NOT FOR PUBLICATION FILED
UNITED STATES COURT OF APPEALS JUN 27 2018
MOLLY C. DWYER, CLERK
U.S. COURT OF APPEALS
FOR THE NINTH CIRCUIT
NELSON A. CHUNG, No. 16-15310
Plaintiff-Appellant, D.C. No.
1:14-cv-00314-DKW-BMK
v.
CITY AND COUNTY OF HONOLULU, a MEMORANDUM*
municipal corporation; PAMELA
OKIHARA, Managing Employees;
ELIZABETH TSURUDA, Managing
Employees; JOHN DOES 1-56; JANE
DOES 1-56; DOE PARTNERSHIPS 1-56;
DOE CORPORATIONS 1-56; DOE
ENTITIES 1-56; DOE GOVERNMENTAL
UNITS 1-56,
Defendants-Appellees.
Appeal from the United States District Court
for the District of Hawaii
Derrick Kahala Watson, District Judge, Presiding
Argued and Submitted June 15, 2018
Honolulu, Hawaii
Before: TASHIMA, W. FLETCHER, and HURWITZ, Circuit Judges.

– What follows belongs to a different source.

[[-3.862, 5.104, -14.795], [-3.862, 2.391, -14.792], [-6.763, 2.411, -14.741], [-0.962, 2.41, -14.741], [-0.952, 5.147, -14.738], [-6.772, 5.148, -14.739], [-9.666, 2.433, -14.672], [-9.666, 5.172, -14.681], [-2.473, 0.994, -13.429], [-5.251, 0.994, -13.428], [-8.199, 3.852, -13.292], [-11.133, 3.853, -13.29], [-5.308, 3.69, -13.322], [-2.417, 3.69, -13.32], [-11.151, 1.096, -13.269], [-8.181, 1.095, -13.268], [-3.862, 5.013, -12.062], [-6.645, 2.387, -11.952], [-1.08, 2.386, -11.952], [-1.287, 5.317, -11.88], [-6.436, 5.319, -11.88], [-3.863, 2.023, -11.842], [-9.667, 2.488, -11.808], [-9.667, 5.342, -11.727], [-11.331, 3.847, -10.978], [-8.002, 3.848, -10.98], [-5.788, 1.501, -9.888], [-1.939, 1.501, -9.888], [-9.667, 1.452, -9.694], [-3.864, 5.553, -9.737], [-11.595, 5.631, -9.47], [-7.74, 5.631, -9.47], [-5.809, 2.735, -7.817], [-1.922, 2.736, -7.817], [-3.866, 4.117, -7.843], [-9.67, 2.769, -7.715], [-0.011, 4.119, -7.662], [-7.72, 4.118, -7.662], [-0.014, 0.027, -5.761], [-1.953, 1.388, -5.845], [-7.721, 0.027, -5.761], [-9.671, 1.373, -5.801], [-3.867, -0.017, -5.838], [-5.781, 1.388, -5.845], [-9.673, 2.736, -3.869], [0.0, 4.104, -3.869], [-5.804, 2.736, -3.869], [-7.738, 4.104, -3.869], [-1.935, 2.736, -3.869], [-3.869, 4.104, -3.869], [-7.738, 0.0, -1.935], [-9.673, 1.368, -1.935], [-3.869, 0.0, -1.935], [-5.804, 1.368, -1.935], [0.0, 0.0, -1.935], [-1.935, 1.368, -1.935], [-5.804, 2.736, 0.0], [-7.738, 4.104, 0.0], [-1.935, 2.736, 0.0], [-3.869, 4.104, 0.0], [-9.673, 2.736, 0.0], [-11.608, 4.104, 0.0], [-3.869, 0.0, 1.935], [-5.804, 1.368, 1.935], [0.0, 0.0, 1.935], [-1.935, 1.368, 1.935], [-7.738, 0.0, 1.935], [-9.673, 1.368, 1.935], [-1.935, 2.736, 3.869], [-3.869, 4.104, 3.869], [-9.673, 2.736, 3.869], [-11.608, 4.104, 3.869], [-5.804, 2.736, 3.869], [-7.738, 4.104, 3.869], [0.015, 0.004, 5.805], [-1.925, 1.368, 5.808], [-7.73, 0.003, 5.81], [-9.662, 1.378, 5.818], [-3.864, 0.003, 5.808], [-5.795, 1.376, 5.816], [-11.592, 4.108, 7.733], [-3.852, 4.108, 7.74], [-7.72, 4.112, 7.741], [-1.917, 2.749, 7.742], [-5.792, 2.741, 7.769], [-9.651, 2.741, 7.775], [0.031, 5.493, 9.652], [-3.849, 5.499, 9.657], [-7.714, 5.457, 9.695], [-1.912, 1.388, 9.688], [-9.645, 1.346, 9.705], [-5.78, 1.355, 9.708], [-7.708, 3.991, 11.524], [0.047, 4.141, 11.561], [-3.825, 4.203, 11.618], [-1.903, 2.718, 11.646], [-9.695, 2.634, 11.697], [-5.699, 2.666, 11.683], [-10.765, 4.745, 13.761], [-7.777, 4.746, 13.752], [-4.811, 4.746, 13.791], [-2.015, 4.736, 13.864], [-1.983, 1.985, 13.956], [-10.582, 1.936, 13.94], [-4.981, 1.951, 13.949], [-7.796, 1.881, 14.056], [-0.54, 0.683, 15.32], [-3.438, 0.695, 15.338], [-9.263, 0.591, 15.382], [-6.307, 0.602, 15.382], [-9.252, 3.306, 15.36], [-6.318, 3.305, 15.367], [-0.532, 3.29, 15.362], [-3.444, 3.288, 15.383], [-1.984, 4.719, 16.697], [-10.701, 4.695, 16.689], [-4.874, 4.702, 16.703], [-7.783, 4.681, 16.701], [-7.786, 1.955, 16.693], [-10.698, 1.968, 16.714], [-4.88, 1.974, 16.738], [-1.982, 1.986, 16.738], [-0.532, 0.604, 18.154], [-9.236, 0.599, 18.154], [-9.237, 3.332, 18.156], [-6.333, 0.601, 18.167], [-3.43, 0.604, 18.168], [-6.331, 3.335, 18.168], [-0.533, 3.341, 18.167], [-3.432, 3.341, 18.18], [-10.687, 1.963, 19.532], [-7.783, 1.96, 19.526], [-4.881, 1.97, 19.56], [-1.982, 1.973, 19.561], [-10.689, 4.699, 19.536], [-7.781, 4.697, 19.538], [-4.879, 4.707, 19.558], [-1.983, 4.71, 19.557], [-0.535, 0.599, 20.986], [-9.234, 0.592, 20.967], [-6.326, 0.598, 20.991], [-3.43, 0.606, 21.01], [-0.533, 3.338, 20.997], [-9.236, 3.333, 20.968], [-6.329, 3.336, 20.997], [-3.43, 3.342, 21.023], [-1.992, 4.723, 22.433], [-10.705, 4.684, 22.376], [-7.763, 4.684, 22.379], [-4.867, 4.723, 22.434], [-1.987, 1.983, 22.425], [-10.694, 1.957, 22.359], [-7.772, 1.956, 22.356], [-4.872, 1.983, 22.424]]}}], "notes_on_the_results": {"notes": ["in cells 1 and 2 the two interfaces together are rich in the semiconductor's anions, as the search could choose among a face's endings and add atoms; a real contact with fewer to draw on could have another barrier", "the search could add or remove atoms at the chemical potentials given, as if from a reservoir, and the interface energy includes what that gained; had the two crystals been their only source, with pure elements left over, the same cells would give 1.64 J/m², or less if those elements reacted in turn"]}, "run_times": ["structure search with the learned potential PET-MAD, 4 runs (100 to 228 atoms): 415 to 716 s each on 16 vCPUs (Intel Xeon).", "r²SCAN relaxation in our DFT code, 2 runs (100 to 154 atoms): 197 to 293 s each on 16 vCPUs (AMD EPYC, Intel Xeon).", "r²SCAN single point in our DFT code (100 atoms): 409 s on 16 vCPUs (Intel Xeon).", "r²SCAN single point in our DFT code (154 atoms): 159 s on 16 vCPUs (AMD EPYC)."]}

Nelson Chung appeals a summary judgment in favor of the City and County
*
This disposition is not appropriate for publication and is not precedent
except as provided by Ninth Circuit Rule 36-3.
of Honolulu and various governmental employees (collectively, “the City”) on
Chung’s (1) Title VII discrimination, constructive discharge, and hostile work
environment claims; (2) Hawaii law discrimination, constructive discharge, and
unlawful work environment claims; and (3) 42 U.S.C. § 1983 claims. Reviewing
the summary judgment de novo, Szajer v. City of L.A., 632 F.3d 607, 610 (9th Cir.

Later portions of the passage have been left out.